Richard Berman, the political consultant called Dr. Evil for his below-the-belt tactics, told energy executives in June that they needed to play dirty to expand areas where they can drill for oil, The New York Times reported Thursday.
Berman, trying to sell a $3 million, pro-drilling campaign to the executives in June, told them that they needed to exploit human fear, love, anger, greed and sympathy to win public support, according to a recording of his remarks provided to the Times.
“If you can tap into two of them, you are that much better off,” Berman told the executives. “The two that resonate the most with people, and that we’re trying to use in this particular campaign, are fear and anger.”
Berman and a colleague suggested digging up embarrassing information on opponents, then framing them as hypocritical.
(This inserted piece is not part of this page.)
{"compound": "BaSi₆ON₈", "space_group": "Imm2", "method": "r2SCAN", "mass density [g cm⁻³]": 3.77, "decomposition energy (negative if stable) [meV per atom]": -9, "atomisation energy per atom [eV per atom]": 5.99}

A successful campaign, Berman said, can include reframing the issue for the public and diminishing the “moral authority” of opponents.
Berman told the executives they wouldn’t have to worry about being exposed for funding a nasty campaign.
“We run all this stuff through nonprofit organizations that are insulated from having to disclose donors. There is total anonymity,” Berman said. “People don’t know who supports us. We’ve been doing this for 20-something years in this regard.”
Berman was able to provide that kind of secrecy to beverage companies that funded the American Beverage Institute, which he started in 1991. The group lobbied against tougher restrictions on drunk driving, but didn’t have to disclose donors, which included Coca-Cola North America, because it was a 501c6 organization. Berman also headed the Center for Union Facts, which led a $10 million anti-union campaign without disclosing donors.
Berman used his anti-union campaign as an example to show the importance of thinking offensively.
“I get up every morning and I try to figure out how to screw with the labor unions -- that’s my offense,” he said.
Berman told the executives a successful campaign against environmentalists should be prepared to get nasty.
“In diminishing moral authority, sometimes in this case you have to be tougher because you are going after someone that’s got a crown on their head,” he said. “If you ... were going to attack Mother Teresa, you better have a very unusual campaign.
“So hardball is something that I’m a big fan of, applied appropriately.”